# WHAT YOU HAVE TO DO
Look at the forum posts about loudspeakers and state the frequency at which the SEAS 8" polypropylene units are said to have a natural rolloff.

# READING PASSAGE

Earlier you suggested the use of a cheap meter to read resistance. Why the heck would you try and use a meter that is inaccurate on it's least accurate function to read values you need to know accurately ??? Since you are measuring low resistances, you should be using a meter designed for low resistances, or a Kelvin connected measurement. Having the wrong answer is often worse than having no answer.

-Chris
 
I had 770, my uncle has them still. they were both SEASes, tweeters replaced -93 and woofers -96
if i remember correct these have sort of BBC dip

I still have mission 765 which uses similar 8" woofer and are too bright sounding to me (Vifa D26 w/ferrofluid cleaned)
 
A possible- even likely- improvement would be a complete redesign of the crossover to drop the handover between the drive units to 2kHz or so. The original SEAS tweeter wouldn't've coped with this, but the Morel will. This would give better directivity matching between the units and make more and better use of the tweeter. Should sound better, if done properly, but you would want to measure the drive units in situ to do that.
 
You really need a good multimeter to do any more than measure DC resistances. My one below does capacitance and inductance too. Very accurate.

You then have a choice of circuit, but the SEAS 8" polypropylene units have a natural rolloff at 3kHz.

# DATA TO EXAMINE
The reaction [C8H17S]* + MoCl5 → Cl* + [C8H17S]MoCl4 at a full inhibitor layer of 1-octanethiol (bound by OctSH + OH* → C8H17S* + H2O; 4.5 per nm²), less one molecule per cell, on amorphous Al2O3 with 7.2 OH/nm² (1.11 nm² supercell) was studied in HSE06-D3(BJ)//r²SCAN+rVV10 (remark: not checked against measurements; one patch of a glass that a learned potential made; the slab has a lower form), where its reaction energy to the fully separated products, referenced to the separated reactants equals -0.29 eV.

Within r²SCAN+rVV10, the etch step (*O)3HfF + HCl(g) → (*O)2HfClF···*OH (HCl adding across the Hf-O back bond; Hf in place of the reacting Si atom) on α-cristobalite SiO2(101) with 4.9 single silanols per nm² (1.63 nm² cell) (remark: not checked against measurements) is found to have a reaction energy from separated reactants to product of -0.76 eV and a product energy relative to the separated reactants at the best site found of -1.02 eV.

Within rev-vdW-DF2, the reaction HBr* + O* → OH* + Br* on W(110) (remark: not checked against measurements) is found to have a ΔE_rxn (species adsorbed separately) of -1.22 eV.

the reaction Ni(Me-amd)* + O* → Ni(CH3NC(CH3)NCH2)* + OH* on Ni(111) (Me-amd: N,N'-dimethylacetamidinate) was studied in rev-vdW-DF2 (remark: this method puts whole depositions too far uphill), where its ΔE_rxn (species adsorbed separately) equals 0.05 eV.

Al(N(CH3)2)(Cp)* → Al(Cp)* + N(CH3)2* on Al/Rh-terminated RhAl(110) was studied in r²SCAN+rVV10//rev-vdW-DF2 (remark: this method puts whole depositions too far uphill), where its ΔE_rxn (species adsorbed separately) equals -0.18 eV.

Within rev-vdW-DF2//r²SCAN+rVV10, the reaction N-H* + LaCp3 → N-La(C5H5)2* + CpH (LaCp3 = tris(cyclopentadienyl)lanthanum) on amorphous Si3N4, surface groups: 4.3 NH2/nm² + 4.3 NH/nm² (1.16 nm² supercell) (remark: not checked against measurements; its edge-sharing tetrahedra may be unusually reactive; one patch of a glass that a learned potential made; the slab has a lower form) is found to have a ΔE_rxn (separated reactants → adsorbed products) of -0.73 eV, a reaction energy to the fully separated products, referenced to the separated reactants of -0.24 eV and an E_des of the gaseous product of 0.49 eV.

Within optB88-vdW//rev-vdW-DF2, *SiHN(C(CH3)(NCH3))(CH3) → *SiN(C(CH3)(NCH3))(CH3) + *H over Ru(10-15) (remark: not checked against measurements) is found to have a ΔE_rxn (species adsorbed separately) of -0.63 eV.

Within r²SCAN+rVV10, the reaction [C4H10O3P]* + Ru(tmm)(CO)3 → [C4H10O3P]Ru(tmm)(CO)2* + CO (Ru(tmm)(CO)3 = tricarbonyl(trimethylenemethane)ruthenium) at a full inhibitor layer of butylphosphonic acid (bound by BuPO3H2 + OH* → PC4H10O3* + H2O; 1.4 per nm²) on amorphous WO3 with 4.1 OH per nm² (a model of tungsten's native oxide) (1.46 nm² cell) (remark: not checked against measurements; may be too low, as electrons probably enter the slab's coarsely sampled conduction band; one patch of a glass that a learned potential made) is found to have a ΔE_rxn (separated reactants → adsorbed products) of 1.01 eV.

The reaction [C4H10N]* + MoO2Cl2 → Cl* + [C4H10N]MoO2Cl* at a full inhibitor layer of butylamine (bound by BuNH2 → C4H10N* + ½ H2; 5.9 per nm²) on bare Mo(110) (1.54 nm² cell) was studied in r²SCAN+rVV10 (remark: not checked against measurements; other bonds change too), where its ΔE_rxn (separated reactants → adsorbed products) equals -2.75 eV and its reaction energy to the fully separated products, referenced to the separated reactants equals 0.28 eV.

the reaction Ir(Cp)* → Ir* + (Cp)* on Si-terminated IrSi(011) (axes b < a < c) was studied in RPBE//rev-vdW-DF2 (remark: this method puts whole depositions too far uphill), where its ΔE_rxn (species adsorbed separately) equals 1.76 eV.

Within optB88-vdW//rev-vdW-DF2, the Ir(CH2CHCH2)_ads → Ir_ads + CH2CHCH2_ads step on the Al/Ir-terminated IrAl(110) surface (remark: this method puts whole depositions too far uphill) is found to have a ΔE_rxn (species adsorbed separately) of 0.60 eV.

The reaction H* + H* → H2(g) (recombinative desorption) at two neighbouring atoms of a step's edge (Si-H and Si-H) on H-covered 4H-SiC(000-1) with bilayer steps (2.62 nm² cell) was studied in rev-vdW-DF2//r²SCAN+rVV10 (remark: not checked against measurements; a structure isn't fully relaxed; its electronic state is in doubt), where its E_rxn to fully separated products equals 3.07 eV and its desorption energy of the gas-phase product equals 0.06 eV.

The reaction H* + H* → H2(g) (recombinative desorption) with one atom from each of two neighbouring top atoms that aren't dimerised (GeH-H and GeH-H) on H-covered Si(001)-2×1, with its top two layers of Ge (2.36 nm² surface cell) was studied in HSE06-D3(BJ)//r²SCAN+rVV10 (remark: not checked against measurements), where its E_rxn to fully separated products equals -0.01 eV, its energy change of reaction up to the adsorbed products equals -0.07 eV and its desorption energy of the gas-phase product equals 0.06 eV.

The reaction SiMe3(NMe2) → SiC4H12N* + CH3* (SiMe3(NMe2) = (dimethylamino)trimethylsilane) on bare WC(0001), ending in W (0.88 nm² supercell) was studied in r²SCAN+rVV10 (remark: not checked against measurements), where its reaction energy to the adsorbed products relative to the separated reactants (annealed surface) equals -3.19 eV.

Within r²SCAN+rVV10, the reaction Si-OH + H2O → Si-OH + H2O of one molecule with one Si-OH bond in a-SiO2 (1 OH per 6 Si, Si36O75H6 supercell) (at one typical 1.61 Å bond of the attacked SiO4 unit, leaving O attached to 1 H and 1 Si, its other bond at 127° to this one) (remark: this method missed its lab check on reaction energies; the glass is a bond-switching model; an exchange, so it measures only a rearrangement of the glass) is found to have a reaction energy (relative to the gas-phase molecule and pristine glass, by-product in the gas phase, negative if exothermic) of 0.00 eV.

The reaction SiMe(NMe2)3 → SiMe(NMe2)2* + NMe2* (SiMe(NMe2)3 = tris(dimethylamino)(methyl)silane) on clean (111) surface of copper (0.88 nm² supercell) was studied in optB88-vdW//r²SCAN+rVV10 (remark: not checked against measurements), where its reaction energy to the adsorbed products relative to the separated reactants (annealed surface) equals -0.24 eV.

Within optB88-vdW//rev-vdW-DF2, the elementary step CF3C(O)O* + * → CF2C(O)O* + F* on Rh(211) (remark: not checked against measurements) is found to have a ΔE_rxn (species adsorbed separately) of -0.34 eV.

Within RPBE//rev-vdW-DF2, the reaction CH3CH(CH2)OH* → CH3C(CH2)OH* + H* on Co(0001) (remark: not checked against measurements) is found to have a ΔE_rxn (species adsorbed separately) of -0.15 eV.

Within optB88-vdW//rev-vdW-DF2, the formation of N(CH3)2* and SiF* from SiFN(CH3)2* on (10-11)-oriented hexagonal MoSi2 with a terminating Si layer (remark: not checked against measurements) is found to have a ΔE_rxn (species adsorbed separately) of 0.12 eV.

Within RPBE//rev-vdW-DF2, CH3C(C)NC* dissociation into CH3CC* and CN* on the Al/Co-terminated CoAl(110) surface (remark: not checked against measurements; the program warned about an electronic state) is found to have a ΔE_rxn (species adsorbed separately) of -0.03 eV.

Within rev-vdW-DF2, the reaction RuI* → Ru* + I* on Ru/Si-terminated CsCl-type RuSi(110) (remark: this method puts whole depositions too far uphill) is found to have a ΔE_rxn (species adsorbed separately) of 0.35 eV.

Within r²SCAN+rVV10, the reaction Hf(NEtMe)4 → HfC12H32N4(H)* (in which the surface's O-H bond parts, with what it took from the surface in brackets; Hf(NEtMe)4 = tetrakis(ethylmethylamido)hafnium) at a full inhibitor layer of aniline (bound by aniline + OH* → C6H6N* + H2O; 4.2 per nm²) on amorphous HfO2 with 6.7 OH/nm² (1.19 nm² supercell) (remark: not checked against measurements; a product has no bond to the surface, and might desorb; a surface atom is drawn up, over an unknown barrier; one patch of a glass that a learned potential made) is found to have a ΔE_rxn (separated reactants → adsorbed products) of 0.90 eV.

Within optB88-vdW//rev-vdW-DF2, the reaction Ti(CH3)* → Ti* + CH3* on Al-terminated γ-TiAl(110) (remark: this method puts whole depositions too far uphill) is found to have a ΔE_rxn (species adsorbed separately) of 0.66 eV.

the reaction cyclo[C(CH)CHCHCHCH]* + O* → cyclo[C(C)CHCHCHCH]* + OH* on Ir(211) was studied in r²SCAN+rVV10//rev-vdW-DF2 (remark: not checked against measurements), where its ΔE_rxn (species adsorbed separately) equals -0.30 eV.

# EXERCISE RESULT
3kHz